The champions of this year's Williamsport Soap Box Derby will each receive a trophy dedicated to the only national champion to come out of a Billtown race.
While every participant receives a trophy, the super stock car winner and the stock car winner receive one that is more than 3 feet tall - the Darwin Cooper Trophy, said Jim Campbell, derby director.
"This is our first year issuing the Cooper Cup to champions," he said. "It's in memory of him. It was a successful moment for Williamsport at large. It's still big news."
CRAIG S. McKIBBEN Jr./Sun-Gazette
City Councilman Don Noviello, assistant race director, displays the trophy named in honor of 1951 national champion Darwin Cooper, a Danville native who drove the Sun-Gazette soap box car home to victory.
CRAIG S. McKIBBEN JR./Sun-Gazette
This photo shows a detail of the Darwin Cooper Trophy for the Stock Championship category of the 2012 Williamsport Soapbox Derby, scheduled for June 16 on Market Street in the city.
Cooper, a Danville native, raced in 1951 in a black car bearing the name "Sun-Gazette Co." and number 137. He won the race and went on to win the All-American Soap Box Derby in Akron, Ohio.

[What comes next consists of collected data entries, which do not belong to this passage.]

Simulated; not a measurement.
{"formula": "PaPu2F11", "space_group": "Ibam", "property": "magnetic ordering temperature, exchange couplings and magnons", "method": {"name": "r²SCAN+U (U = 1 eV on Pu) fit to collinear orders' energies, with a classical Monte Carlo", "program": "The DFT code and UppASD 6.0.2", "known_error": "Our tests had too few crystals with such spins to give its error."}, "notes": ["These values belong to the calculated collinear order, which may well not be the real one, and another order would have others.", "The couplings are from the energies of collinear orders, with the relaxed crystal held. 22 runs were made, in cells of up to 56 atoms. The k-meshes have 24 to 45 points.", "The Curie–Weiss temperature is much rougher than an ordering temperature, and can have the wrong sign where couplings compete.", "With the same couplings, quantum spins S would have mean-field and Curie–Weiss temperatures (S + 1)/S times as large as these classical ones.", "With a U the couplings and magnons may still be too strong. Classical spins order too low, which can hide that in the temperature.", "The remaining notes are on the crystal's structure and ground state.", "Few compounds of Pa have been made, so a missing competing phase is likelier than usual.", "The ground state's two gaps alone don't show whether spin–orbit coupling has inverted the bands.", "With spin–orbit coupling a gap in r²SCAN+U is usually too narrow, unless the bands are inverted, so it needn't be nearer the real one than the gap without.", "r²SCAN+U can choose the wrong magnetic order, or give one to a crystal that really has none."], "caution": "The crystal's structure or ground state is in some doubt; see the notes after the results.", "structure": {"cell": {"a": 8.432, "b": 10.767, "c": 11.132}, "sites": [["Pa", "4a", 0, 0, 0.25], ["Pu", "8j", 0.1401, 0.3188, 0], ["F", "4d", 0.5, 0, 0], ["F", "8j", 0.1271, 0.7186, 0], ["F", "16k", 0.0866, 0.162, 0.1456], ["F", "16k", 0.2039, 0.0647, 0.3591]], "relaxed_in": "r²SCAN+U (U = 1 eV on Pu)", "starting_structure": "a calculated one from the Alexandria database"}, "values": {"curie_temperature_K": null}, "ground_state": {"method": "r²SCAN+U", "program": "dft", "energy_above_hull_meV_per_atom": 83, "magnetic_order": "ferromagnetic", "kind_of_order_is_decided_in_this_method": false}, "notes_on_the_results": {"notes": ["Because of the f moments of Pu, none of the figures below is given as a value.", "They are fitted to E = −Σ J e·e over pairs of unit vectors, so a positive J favours parallel spins. There are 15 couplings, out to 8.8 Å, which take in those of longer bonds. Of the couplings, 1 is too small to tell from none, and taken as none. The fit misses the energies by 0.00 meV per spin, where those energies span 3.2 meV per spin. The spins are Pu 5.0 μB, by the orders' net moments. Spin–orbit coupling is left out, and the functional describes the f moments of Pu badly, so what follows may be far from the truth.", "The chief couplings in meV, each with the first atom's number of such neighbours: Pu–Pu +1.23 (2 at 4.47 Å), +0.06 (1 at 4.56 Å), +0.09 (2 at 5.69 Å), +0.13 (2 at 6.05 Å), +0.05 (2 at 6.05 Å), +0.04 (2 at 6.80 Å), +0.12 (1 at 7.22 Å), +0.13 (1 at 7.26 Å), +0.03 (2 at 8.24 Å), +0.03 (2 at 8.43 Å), 0.00 (2 at 8.50 Å), 0.00 (2 at 8.74 Å), +0.04 (4 at 8.82 Å), +0.05 (2 at 8.84 Å).", "All of one atom's couplings add up to: Pu +3.78 meV.", "In the model this order is stable against every small turn, so no spiral, canting or other order lies lower.", "In a classical Monte Carlo (UppASD) it orders at 9.9 K, against 15 K in mean field. The Curie–Weiss temperature is +15 K for these classical spins.", "Magnons, by UppASD's linear spin-wave theory without anisotropy: their band is 2.6 meV wide, and the stiffness D of ħω = Dq² is 6.5 meV Å², the geometric mean of three principal values that run from 4.7 to 12. That is an exchange stiffness A of 0.10 pJ/m.", "The remaining notes are on the crystal's structure and ground state.", "The ground state's moments on plutonium are the spins alone, without the orbital moments that spin–orbit coupling brings. The real moments on plutonium, and their order, may be quite different, or they may vanish.", "The magnetic order is undecided, since the lowest states are too close to rank with confidence.", "The gap depends on the order: in r²SCAN+U and on the same k-points, another state, with opposed spins and no net moment, has a gap that is 0.06 eV wider."]}, "run_times": {"this_property": ["r²SCAN+U single point, 22 runs (spin-polarised): from 83 s (28 atoms, 45 k-points) to 16 min (56 atoms, 30 k-points) on 16 vCPUs (Intel Xeon), summing to 1.9 h.", "UppASD, classical Heisenberg Monte Carlo temperature scan with the model's ground state and spin waves (4 spins and 54 couplings per cell, supercells of some thousands of spins): 20 s on 16 vCPUs (AMD EPYC).", "Together these used 31 vCPU-hours."]}}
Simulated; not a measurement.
{"formula": "PaRh3H", "space_group": "Pm-3m", "property": "optical response and colour of a metal", "method": {"name": "r²SCAN", "program": "dft", "known_error": "In our tests on 21 metals, its reflectance near 633 nm missed the measured one by 4 percentage points in the median, but by 19 to 28 in copper, TiN and AuAl₂, and in an earlier test by 38 in VN."}, "notes": ["The spectrum is that of independent particles, without local fields or spin–orbit coupling. The free electrons' damping isn't calculated, but taken as 0.1 eV. The transitions between bands are smeared by 0.1 eV, and their lifetimes, which would smooth peaks and dips, are left out.", "A reflectance is a flat surface's at normal incidence, and the colour is that of its mirror reflection in daylight. They and ε are means over polarisations. The film is free-standing and has that mean ε, and the sunlight is AM1.5G. The sphere is far smaller than the wavelength, and a value for a range is a mean over photon energy. The dip is the lowest clear local minimum from 390 to 750 nm, and its place is only rough.", "Correlation, which makes the electrons of a narrow f band heavier, is left out, so the real plasma energies are probably lower. r²SCAN misplaces the f levels of Pa, so the transitions from or to them are unreliable.", "The lowest plasmon is taken as the first energy at which ε₁ rises through zero with an ε₂ under 2, or under 5 if that zero is sharp. The strongest peak of energy loss can lie far higher. Over 8 eV ε₁ often grazes zero, so the plasmon can be many eV wide, and another zero could have counted. Its energy hasn't been tested against measurement.", "The remaining notes are on the crystal's structure and ground state.", "Few compounds of Pa have been made, so a missing competing phase is likelier than usual.", "DFT can miss strong correlation in the 5f bands of protactinium, so the real states at the Fermi level may be quite different."], "structure": {"cell": {"a": 4.071}, "sites": [["Pa", "1a", 0, 0, 0], ["Rh", "3c", 0, 0.5, 0.5], ["H", "1b", 0.5, 0.5, 0.5]], "relaxed_in": "r²SCAN", "starting_structure": "a calculated one from the Open Quantum Materials Database"}, "values": {"unscreened_plasma_energy_of_free_electrons_eV": 4.71, "lowest_plasmon_eV": 11.42, "interband_onset_eV": null, "reflectance_percent": {"450 nm": 47, "550 nm": 45, "633 nm": 39, "650 nm": 40}, "permittivity_at_633_nm": {"ε1": 9.0, "ε2": 11}, "dip_in_reflectance": {"wavelength_nm": 620, "reflectance_percent": 38}, "interband_ε2": {"0.5 eV": 17, "0.75 eV": 22, "1 eV": 23, "1.25 eV": 16, "1.5 eV": 22, "2 eV": 11, "3 eV": 21, "5 eV": 18}, "colour_CIELAB": {"L*": 71, "a*": -2, "b*": -5, "C*": 5}, "sunlight_absorbed_by_an_opaque_piece_percent": 50, "daylight_through_a_10_nm_film_percent": 29, "absorption_of_a_small_sphere_in_water_um2_per_um3": {"400 to 700 nm": 7.1, "700 to 1350 nm": 5.6}, "mean_interband_ε2_from_800_to_2500_nm": 20}, "ground_state": {"method": "r²SCAN", "program": "dft", "energy_above_hull_meV_per_atom": 0, "magnetic_order": "none"}, "notes_on_the_results": {"notes": ["The mean ε₁ first rises through zero at 0.88 eV, but with an ε₂ of 25 that is too damped to count as a plasmon. The lowest zero that is sharp, or has little loss, is the plasmon at 11.42 eV.", "Up to 8 eV, the mean ε₂ of the transitions between bands has local peaks of 23 at 1.0 eV, 38 at 3.8 eV and 19 at 5.1 eV. It is already over 1 at 0.3 eV, the lowest energy that is looked at, so no onset is given. A clear window, in which it stays under 1 just above the plasmon, is looked for only where the plasmon lies under 5 eV.", "Between 0.5 and 5 eV, a small sphere of it in water absorbs with its most prominent peak at 4.62 eV, where its cross-section for each volume is 40 μm² per μm³ and ε is −3.8 + 12i. The sphere's plasmon needs ε₁ near −3.5 and a small ε₂."]}, "run_times": {"this_property": ["r²SCAN single point with independent-particle optics (5 atoms, 864 k-points, 82 bands, k·p interpolation between the k-points): 28 s on 4 vCPUs (Intel Xeon)."]}}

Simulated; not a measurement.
{"formula": "Mn7Si3O14", "space_group": "P2_1", "property": "refractive index and optical absorption", "method": {"name": "r²SCAN+U by independent particles, moved to HSE06's gap, without excitons, local fields, phonons or spin–orbit coupling", "program": "dft", "known_error": "We have no test on magnets, and in our tests on 54 other crystals with direct gaps over 1.2 eV, it missed the refractive index measured below the gap by 3% on average."}, "notes": ["The onsets share the error of HSE06's gap. In our tests on 44 magnetic insulators of 3d metals, HSE06 missed the measured gap, mostly an edge of absorption, by 0.7 eV on average, and was usually too wide.", "The remaining notes are on the crystal's structure and ground state.", "In our tests on oxides of divalent Mn or Ni, the gap in r²SCAN with a U was mostly too narrow, by up to 1.8 eV.", "r²SCAN+U can choose the wrong magnetic order, or give one to a crystal that really has none."], "caution": "Some of these results are doubtful; see the notes after them.", "structure": {"cell": {"a": 10.504, "b": 4.86, "c": 11.161, "beta": 105.03}, "sites": [["Mn", "2a", 0.0699, 0.0159, 0.1342], ["Mn", "2a", 0.0811, 0.4518, 0.4273], ["Mn", "2a", 0.1722, 0.4698, 0.6988], ["Mn", "2a", 0.2564, 0.4878, 0.991], ["Mn", "2a", 0.3299, 0.5, 0.2937], ["Mn", "2a", 0.4112, 0.5219, 0.5924], ["Mn", "2a", 0.4246, 0.9541, 0.8444], ["Si", "2a", 0.1134, 0.0528, 0.8435], ["Si", "2a", 0.2685, 0.0671, 0.4343], ["Si", "2a", 0.3833, 0.9121, 0.1399], ["O", "2a", 0.023, 0.1827, 0.7128], ["O", "2a", 0.0591, 0.6516, 0.5617], ["O", "2a", 0.0726, 0.2026, 0.9598], ["O", "2a", 0.1109, 0.7224, 0.8514], ["O", "2a", 0.1636, 0.2159, 0.312], ["O", "2a", 0.2202, 0.2298, 0.5434], ["O", "2a", 0.2375, 0.7787, 0.1393], ["O", "2a", 0.2553, 0.2026, 0.8433], ["O", "2a", 0.2714, 0.7374, 0.4317], ["O", "2a", 0.3208, 0.6837, 0.7189], ["O", "2a", 0.3795, 0.2454, 0.1443], ["O", "2a", 0.4128, 0.2023, 0.4367], ["O", "2a", 0.417, 0.7789, 0.0178], ["O", "2a", 0.4823, 0.7613, 0.2601]], "relaxed_in": "r²SCAN+U (U = 1.7 eV on Mn)", "starting_structure": "a calculated one from the Materials Project"}, "values": {"refractive_index_at_long_wavelengths": 1.93, "electronic_permittivity": 3.72, "refractive_index_at_589_nm": 2.08, "refractive_index_at_589_nm_by_polarisation": {"at 5° from c": 2.02, "along b": 2.06, "nearly perpendicular to the bc plane": 2.14}, "birefringence_at_long_wavelengths": 0.047, "birefringence_at_589_nm": 0.121, "abbe_number": null, "onset_of_direct_absorption_at_1_per_μm_eV": 2.35, "onset_above_band_gap_eV": 0.08, "onset_of_direct_absorption_at_10_per_μm_eV": 2.96, "direct_absorption_at_589_nm_per_μm": 0, "efficiency_of_an_ideal_solar_cell_0.5_μm_thick_by_direct_absorption_percent": 15.6}, "ground_state": {"method": "r²SCAN+U", "program": "dft", "energy_above_hull_meV_per_atom": 52, "magnetic_order": "antiferromagnetic"}, "notes_on_the_results": {"notes": ["Every transition is moved up by 1.25 eV, which makes the least direct gap 2.28 eV, as in HSE06. That is also its band gap, to within 0.02 eV.", "The transition across r²SCAN+U's least direct gap is forbidden or nearly so: its Kane energy 2|p|²/m is under 0.01 eV. No transition at that point up to 3.0 eV higher has a mean Kane energy of 1 eV.", "Some polarisation reaches 1 per μm at 2.30 eV, and at 2.45 eV all of them do, a spread of 0.15 eV. The first polarisation lies at 3° from a and the last along c, 72° apart.", "Up to 9 eV, the mean ε₂, smoothed by 0.1 eV, has a peak of 2.1 at 3.0 eV.", "The mean index rises by 0.0026 from 656 to 486 nm, for an Abbe number of 406.9, which doesn't count, since the crystal absorbs at or near those wavelengths.", "Sunlight (AM1.5G) offers 9.4 mA/cm² above the band gap of 2.27 eV, of which a film 500 nm thick on a mirror, with no reflection at its front, absorbs 8.6. With only the radiative loss of a perfect absorber with that gap, a film's efficiency would be 15.6%. That is as uncertain as the absorption near the edge.", "The shift exceeds the gap that it corrects, so the strength of the absorption near the edge is uncertain. Where that absorption is strong, the index is uncertain too, even at long wavelengths. In a magnet one shift for all transitions is crude, and those within an ion's own shell, which colour many such crystals, are missing."]}, "run_times": {"this_property": ["HSE06 single point with band energies (96 atoms, 6 k-points, bands at 3 k-points, spin-polarised): 8.7 min on 32 vCPUs (Intel Xeon).", "r²SCAN+U single point with independent-particle optics (96 atoms, 48 k-points, 24-point k-mesh for the optics, 793 bands, k·p interpolation between the k-points, spin-polarised): 17 min on 32 vCPUs (Intel Xeon).", "r²SCAN+U single point with independent-particle optics (96 atoms, 48 k-points, 1 k-point for the optics, 257 empty bands, spin-polarised): 26 min on 32 vCPUs (Intel Xeon).", "Together these used 28 vCPU-hours."]}}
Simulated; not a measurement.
{"formula": "CaPt4Ge2", "space_group": "P4_2/mnm", "property": "optical response and colour of a metal", "method": {"name": "r²SCAN", "program": "dft", "known_error": "In our tests on 21 metals, its reflectance near 633 nm missed the measured one by 4 percentage points in the median, but by 19 to 28 in copper, TiN and AuAl₂, and in an earlier test by 38 in VN."}, "notes": ["The spectrum is that of independent particles, without local fields or spin–orbit coupling. The free electrons' damping isn't calculated, but taken as 0.1 eV. The transitions between bands are smeared by 0.1 eV, and their lifetimes, which would smooth peaks and dips, are left out.", "A reflectance is a flat surface's at normal incidence, and the colour is that of its mirror reflection in daylight. They and ε are means over polarisations. The film is free-standing and has that mean ε, and the sunlight is AM1.5G. The sphere is far smaller than the wavelength, and a value for a range is a mean over photon energy.", "The lowest plasmon is taken as the first energy at which ε₁ rises through zero with an ε₂ under 2, or under 5 if that zero is sharp. The strongest peak of energy loss can lie far higher. Over 8 eV ε₁ often grazes zero, so the plasmon can be many eV wide, and another zero could have counted. Its energy hasn't been tested against measurement."], "structure": {"cell": {"a": 7.854, "c": 3.916}, "sites": [["Ca", "2a", 0, 0, 0], ["Pt", "8i", 0.1737, 0.5761, 0], ["Ge", "4f", 0.2733, 0.2733, 0]], "relaxed_in": "r²SCAN", "starting_structure": "a calculated one from the Alexandria database"}, "values": {"unscreened_plasma_energy_of_free_electrons_eV": 4.02, "least_unscreened_plasma_energy_over_polarisations_eV": 3.17, "polarisation_of_plasmon_and_onset": "along c", "lowest_plasmon_eV": 14.42, "interband_onset_eV": null, "reflectance_percent": {"450 nm": 50, "550 nm": 59, "633 nm": 59, "650 nm": 59}, "permittivity_at_633_nm": {"ε1": -2.8, "ε2": 23}, "interband_ε2": {"0.5 eV": 58, "0.75 eV": 43, "1 eV": 29, "1.25 eV": 20, "1.5 eV": 24, "2 eV": 22, "3 eV": 11, "5 eV": 6.0}, "plasmonic_quality_−ε1/ε2_at_633_nm": 0.12, "colour_CIELAB": {"L*": 81, "a*": -3, "b*": 7, "C*": 7}, "sunlight_absorbed_by_an_opaque_piece_percent": 41, "daylight_through_a_10_nm_film_percent": 22, "width_of_hyperbolic_range_eV": 0.0, "absorption_of_a_small_sphere_in_water_um2_per_um3": {"400 to 700 nm": 17, "700 to 1350 nm": 5.2}, "mean_interband_ε2_from_800_to_2500_nm": 32}, "ground_state": {"method": "r²SCAN", "program": "dft", "energy_above_hull_meV_per_atom": 12, "magnetic_order": "none"}, "notes_on_the_results": {"notes": ["The free electrons' plasma energy is 4.02 eV (3.2 across c and 5.3 along c). The plasmon is given for light polarised along c, where the crystal conducts best. That polarisation's ε₁ first rises through zero at 4.93 eV, but with an ε₂ of 5.3 that is too damped to count as a plasmon. The lowest zero that is sharp, or has little loss, is the plasmon at 14.42 eV.", "Up to 8 eV, the mean ε₂ of the transitions between bands has a local peak of 27 at 1.7 eV. For light polarised along c, the ε₂ of the transitions between bands is already over 1 at 0.3 eV, the lowest energy that is looked at, so no onset is given. A clear window, in which it stays under 1 just above the plasmon, is looked for only where the plasmon lies under 5 eV.", "At 633 nm, by axis, ε is 0.67 + 24i across c and −9.7 + 22i along c. Depending on the polarisation, it reflects 56% across c and 65% along c, a contrast of 9 points.", "The absorption of a small sphere of it in water has no strong, clear peak between 0.5 and 5 eV, but rises to 58 μm² per μm³ by 5 eV. The sphere's plasmon needs ε₁ near −3.5 and a small ε₂.", "From 3.95 eV to 4.93 eV, ε₁ is negative for one polarisation and positive for another, and that is the widest of several such stretches. But to count as hyperbolic it has to be larger in size than ε₂ in both, and no such range is 0.05 eV wide. Within that stretch it comes nearest at 4.68 eV, where ε is 0.70 + 6.7i across c and −0.35 + 6.3i along c."]}, "run_times": {"this_property": ["r²SCAN single point with independent-particle optics (14 atoms, 252 k-points, 63-point k-mesh for the optics, 235 bands, k·p interpolation between the k-points): 2.6 min on 4 vCPUs (AMD EPYC)."]}}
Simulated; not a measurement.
{"formula": "RbTlVCl4", "space_group": "I4mm", "property": "electric field gradients and quadrupole couplings", "method": {"name": "r²SCAN+U+rVV10 (U = 1 eV on V)", "program": "dft", "known_error": "In our tests on 74 crystals, none a known magnet or with a U, 83 quadrupole couplings lay typically 10% from the measured ones, but small ones can be far off, and in four salts with nearly degenerate d orbitals Fe's Mössbauer splittings were mostly 1.6 to 3 times too large."}, "notes": ["The gradients are for atoms at rest. Vzz is the tensor's principal value of largest size. A coupling is the size of eQVzz/h, for the isotope's tabulated quadrupole moment Q (Stone, IAEA, INDC(NDS)-0833, 2021). A site's number counts its element's sites in the structure's order.", "Spin–orbit coupling is left out, which can move the gradients at and beside Tl. In our tests it moved some heavy elements' by next to nothing, and Bi's in Bi₂Se₃ by over half.", "We haven't compared a gradient at Tl with measurement, so the known error doesn't cover it.", "The gradients are those of the magnetic state, whose order, uneven filling of the orbitals or slight distortion can give a site a gradient or an asymmetry that the structure's symmetry forbids. Where it makes a site's atoms differ, the largest is given. An NQR line leaves out the hyperfine field of that order, which would split it.", "The remaining notes are on the crystal's structure and ground state.", "In our tests on five chlorides and bromides, the gap in r²SCAN with a U was up to 1.5 eV too narrow.", "With spin–orbit coupling a gap in r²SCAN+U+rVV10 is usually too narrow, so it needn't be nearer the real one than the gap without.", "r²SCAN+U+rVV10 can choose the wrong magnetic order, or give one to a crystal that really has none."], "values": {"sites": {"Rb": {"Vzz_1e21_V_per_m2": -1.01, "asymmetry": 0.0, "isotope": "87Rb", "quadrupole_coupling_size_MHz": 3.27, "highest_NQR_line_MHz": 1.63}, "Tl": {"Vzz_1e21_V_per_m2": -2.4, "asymmetry": 0.0}, "V": {"Vzz_1e21_V_per_m2": -1.22, "asymmetry": 0.0, "isotope": "51V", "quadrupole_coupling_size_MHz": 1.54, "highest_NQR_line_MHz": 0.329}, "Cl1": {"Vzz_1e21_V_per_m2": 6.44, "asymmetry": 0.0, "Vzz_axis": "along c (towards a neighbouring V)", "isotope": "35Cl", "quadrupole_coupling_size_MHz": 12.7, "highest_NQR_line_MHz": 6.36}, "Cl2": {"Vzz_1e21_V_per_m2": 4.27, "asymmetry": 0.0, "Vzz_axis": "along c (towards a neighbouring V)", "isotope": "35Cl", "quadrupole_coupling_size_MHz": 8.43, "highest_NQR_line_MHz": 4.22}, "Cl3": {"Vzz_1e21_V_per_m2": 8.93, "asymmetry": 0.13, "Vzz_axis": "at right angles to c (towards a neighbouring V)", "isotope": "35Cl", "quadrupole_coupling_size_MHz": 17.6, "highest_NQR_line_MHz": 8.85}}}, "structure": {"cell": {"a": 4.919, "c": 15.935}, "sites": [["Rb", "2a", 0, 0, 0], ["Tl", "2a", 0, 0, 0.2858], ["V", "2a", 0, 0, 0.6436], ["Cl", "2a", 0, 0, 0.4859], ["Cl", "2a", 0, 0, 0.8001], ["Cl", "4b", 0, 0.5, 0.145]], "relaxed_in": "r²SCAN+U+rVV10 (U = 1 eV on V)", "starting_structure": "a calculated one from the Alexandria database"}, "ground_state": {"method": "r²SCAN+U+rVV10", "program": "dft", "energy_above_hull_meV_per_atom": 33, "magnetic_order": "antiferromagnetic"}, "notes_on_the_results": {"notes": ["By Löwdin's projections, Cl1's p orbital along the axis of Vzz holds 1.78 electrons, and the two across it 1.94 each on average; Cl2's p orbital along the axis of Vzz holds 1.83 electrons, and the two across it 1.87 each on average; Cl3's p orbital along the axis of Vzz holds 1.76 electrons, and the two across it 1.90 each on average. These counts move charge from anions to cations, so they compare only between sites with like neighbours, and to about 0.03 electron. In our tests an imbalance of under 0.2 electron followed the gradient poorly."]}, "run_times": {"this_property": ["r²SCAN+U+rVV10 single point with electric field gradients (14 atoms, 120 k-points, spin-polarised): 37 s on 16 vCPUs (Intel Xeon).", "r²SCAN+U+rVV10 single point (14 atoms, 120 k-points, spin-polarised): 46 s on 16 vCPUs (Intel Xeon).", "Together these used 22 vCPU-minutes."]}}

He was 15 at the time.
He returned to the area for last year's race, which offered him an opportunity to speak to a new generation of racers and see his car again before he died in the fall.
"He was very personable and very comfortable around the kids," Don Noviello, assistant race director, said. "It felt particularly good to have him here before his passing."
Campbell described Cooper as humble, friendly, caring and an all-around good person. He was willing to talk to the racers not only about soap box derby, but anything else they wanted to talk about.
Cooper's death was unexpected, but Campbell said he was glad the Danville champion could be there 60 years after he won.
The winning car has been on display at the Pennsylvania College of Technology for the past semester, Noviello said. Racers put their cars together with some help at the college in its construction masonry building.
Cooper gave the students tips on how to improve their times while speeding down Market Street, which he said had not changed much since he rolled down it.
By having a national champion, it shows the new racers they have a chance to win.
"It's a good aspiration for the kids," Campbell said.
The soap box derby race benefits the children in several ways. It is a positive experience for them as it helps them bond with the parent or guardian who mentors them. It gets them off the computer and into the sunshine. It also gives them responsibility because they have to care for their cars, Campbell said.
Noviello also has noticed the sportsmanship among racers. Last year, he said he did not see anyone crying or getting angry about losing the race.
During one of the races, there was a crash. The moment the winner crossed the finish line, he jumped out of his car and ran to check on the person who crashed, Noviello said.
Throughout the years Williamsport participated in a soap box derby, about 10 local racers placed during the national competition, he said.
"We have a good legacy," Noviello said. "We're proud of it."
Almost 60 children and youths, aged 7 to 17, will race on June 16. The event starts at 9 a.m. and continues through the day until the champions are named.
The Williamsport Soap Box Derby was hosted in Williamsport from 1940 to 1954, except for during World War II. It returned in 2010.
Primary sponsors for the event are the Williamsport Sun-Gazette, the city of Williamsport, the Pennsylvania College of Technology, Backyard Broadcasting and the Kiwani's Club.